Congress is considering a bill that would strip Nevada of one of its most basic powers: the power to govern its own affairs.

A monster 700-page bill called H.R.1 has already passed the House of Representatives. It takes away Nevada’s power to run its own elections and sends it to Washington, D.C. The bill would do so many bad things that there isn’t space to cover it all.

It would allow ballots to roll in 10 days after the election. It bans voter ID. It prohibits Nevada Secretary of State Barbara Cegavske from cleaning voter rolls from deadwood, a task she has gotten very good at recently.

H.R.1 takes the power away from the people’s representatives to draw legislative lines. It even mandates that criminals convicted of voter fraud get their right to vote back.

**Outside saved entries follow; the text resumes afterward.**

Calculated properties

| formula | space group | system | theory | remark | work function [eV] |
|---|---|---|---|---|---|
| Zr2WTiTe8 | No. 12 | freestanding sheet, thickness of 2 layers | rVV10 | - | 4.88 |
| Yb5Si3 | No. 193 | (10-11) surface plane, t_film = 11.9 Å | HSE | - | 2.66 |
| ZrOsAs | No. 189 | (10-10) surface plane, t_film = 5.7 Å | HSE | - | 3.92 |
| LuIrSn | No. 189 | (10-10) surface plane, t_film = 19.3 Å | HSE12 | - | 3.85 |
| IrBi2 | No. 12 | (001) surface plane, t_film = 11.4 Å | r²SCAN | - | 3.96 |
| TaMoB | No. 63 | (001) surface plane, t_film = 4.7 Å | HSE | - | 4.01 |
| Pd3Cu | No. 194 | (0001) surface plane, t_film = 11.1 Å | GGA-PBEsol | - | 5.26 |
| HfAuN | Pmmn | (100) surface, 9.2 Å film | HSE | - | 3.73 |
| PtCu3 | R-3m | (11-20) surface, 4.0 Å film | r²SCAN | - | 4.78 |
| Hf3RuZn2 | No. 123 | (110) surface plane, t_film = 4.6 Å | HSE | - | 4.18 |
| YMnAu4 | No. 123 | (110) surface plane, t_film = 5.0 Å | r²SCAN | - | 3.94 |
| Ir3Rh5 | P4/mmm | (110) surface, 7.6 Å film | HSE | - | 5.40 |
| Cu2SiSe4 | No. 121 | (101) surface plane, t_film = 14.2 Å | r²SCAN | - | 5.69 |
| Pd2Ga2Al | - | film, in (10-10) orientation,, film thickness ~11 Å, plane indexed on the ordered lattice, Tl replacing the outermost Ga atoms | HSEsol | - | 4.16 |
| Ca2AlF8 | - | film, in (100) orientation,, film thickness ~13 Å, plane indexed on the ordered lattice, Mg replacing the outermost Ca atoms | HISS | - | 10.59 |
| Sr3Ga4 | No. 71 | (100) surface plane, t_film = 10.7 Å | SOGGA | - | 2.95 |
| Ti2Ga3 | No. 83 | (110) surface plane, t_film = 8.8 Å | HSE | - | 3.72 |
| CrB-type vanadium monoboride | - | (100) surface plane, t_film = 9.0 Å | SCAN+rVV10 | - | 4.26 |
| Nb4VMn5 | P4/mmm | (110) surface, 4.2 Å film | GGA-PBEsol | doubtful | 4.41 |
| Ga2Al3O8 | C2/m | (100) surface, 9.0 Å film | GGA-PBEsol | - | 6.99 |
| Ag4Al3 | - | film, in (100) orientation,, approximately 11 Å thick, {211} in cubic notation, with mercury replacing the outermost silver | HSE12s | - | 4.40 |
| LiScAuAl | No. 216 | (110) surface plane, t_film = 6.8 Å | r²SCAN | - | 3.22 |
| SnHgSe2 | No. 160 | freestanding sheet, thickness of 3 layers | r²SCAN+D3(BJ) | doubtful | 4.22 |
| Mg2LaAu4Zn | No. 166 | (11-20) surface plane, t_film = 6.8 Å | r²SCAN+D3(BJ)-ATM | - | 3.89 |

That’s just the beginning. It also pays political candidates running for Congress a salary with your tax dollars, as hard as it is to believe.

Not only is H.R.1 full of bad ideas, it fundamentally transforms the relationship between Nevada and the federal government.

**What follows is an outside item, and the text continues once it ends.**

Simulation summary

Compound; System; Functional; Remark; ¹⁷O quadrupolar coupling constant C_Q [MHz]
a-InGaZnO4 (low density, 4.75 g/cc); "O atom (bonded to 2 In, 1 Ga and 1 Zn; 3.52 Å from the defect) at interstitial H (charge +1; as a hydroxyl; nearest metals Ga at 2.5 Å, In at 2.8 Å, In at 2.9 Å, In at 3.0 Å and In at 3.0 Å)"; LAK on r2SCAN geometries; "such values missed their lab check; a learned potential made the glass; includes a lasting rearrangement of the glass"; -1.08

The most fundamental power the states kept in the Constitution was the power to structure their own political systems. If the states did not keep this power 234 years ago under the new Constitution, there would not have ever been a United States. The politicians in Congress supporting H.R.1 want to undo that original constitutional agreement. They are the new nullifiers, trying to extinguish the original designs of our founding documents.

Power is best kept closest to the people, not in Washington, D.C. Our elections are decentralized and given to the states to run because decentralization helps preserve individual liberty. The Founders knew that when power is centralized, especially power over elections, bad things tend to happen.

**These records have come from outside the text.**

Calculated properties

Sn2CdZnO4 in P4/mmm | GGA-PBEsol | crystal density: 7.205 g/cc | mean nearest-neighbour distance: 2.376 angstrom | cell length a: 4.820 angstrom | lattice constant c: 4.753 angstrom | average distance from Sn to its 6 nearest neighbors: 2.399 angstrom
HfZrS₂O₂ in Cmmm | GGA-PBE | crystal density: 5.879 g/cc | mean nearest-neighbour distance: 2.261 angstrom | cell length a: 6.869 angstrom | cell parameter along the b axis: 8.844 angstrom | lattice constant c: 3.402 angstrom | average distance from O to its 3 nearest neighbors: 2.138 angstrom
HfZr2Ti3NiAl2 in Amm2 | GGA-PBEsol | crystal density: 6.446 g/cc | mean nearest-neighbour distance: 2.666 angstrom | cell length a: 3.165 angstrom | cell parameter along the b axis: 13.20 angstrom | lattice constant c: 7.611 angstrom | average distance from Hf to its 2 nearest neighbors: 2.841 angstrom
geikielite (magnesium titanate) in R3̄ | rev-vdW-DF2 | crystal density: 3.862 g/cc | mean nearest-neighbour distance: 1.908 angstrom | cell length a: 5.072 angstrom | lattice constant c: 13.91 angstrom | average distance from Mg to its 3 nearest neighbors: 2.050 angstrom [lab value: density 3.895 g/cm³ (geikielite, 299 K, X-ray cell volume), a = 5.086 Å (geikielite)]
Ta₃Si₅Ge in C2 | GGA-PBEsol | crystal density: 9.575 g/cc | mean nearest-neighbour distance: 2.565 angstrom | cell length a: 4.791 angstrom | cell parameter along the b axis: 8.312 angstrom | lattice constant c: 6.584 angstrom | cell angle beta (conventional cell): 90.09 degrees
ordered PdSi₀.₂₅Ge₀.₇₅ in R3 | GGA-PBE | crystal density: 8.827 g/cc | mean nearest-neighbour distance: 2.592 angstrom | cell length a: 7.219 angstrom | lattice constant c: 8.399 angstrom | average distance from Si to its 13 nearest neighbors: 2.870 angstrom | average distance from Ge to its 13 nearest neighbors: 2.891 angstrom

Elections certainly have consequences. But there are limits to what Congress can do, even a Congress completely controlled by the Democratic Party.

America has gotten this far because our constitutional bargain kept power over elections with the states. Nobody in Washington, D.C., has the power to undo that bargain. If they try, it will be a destabilizing blow to our Constitution.

J. Christian Adams is the president of the Public Interest Legal Foundation, a former Justice Department attorney and current commissioner on the U.S. Commission for Civil Rights.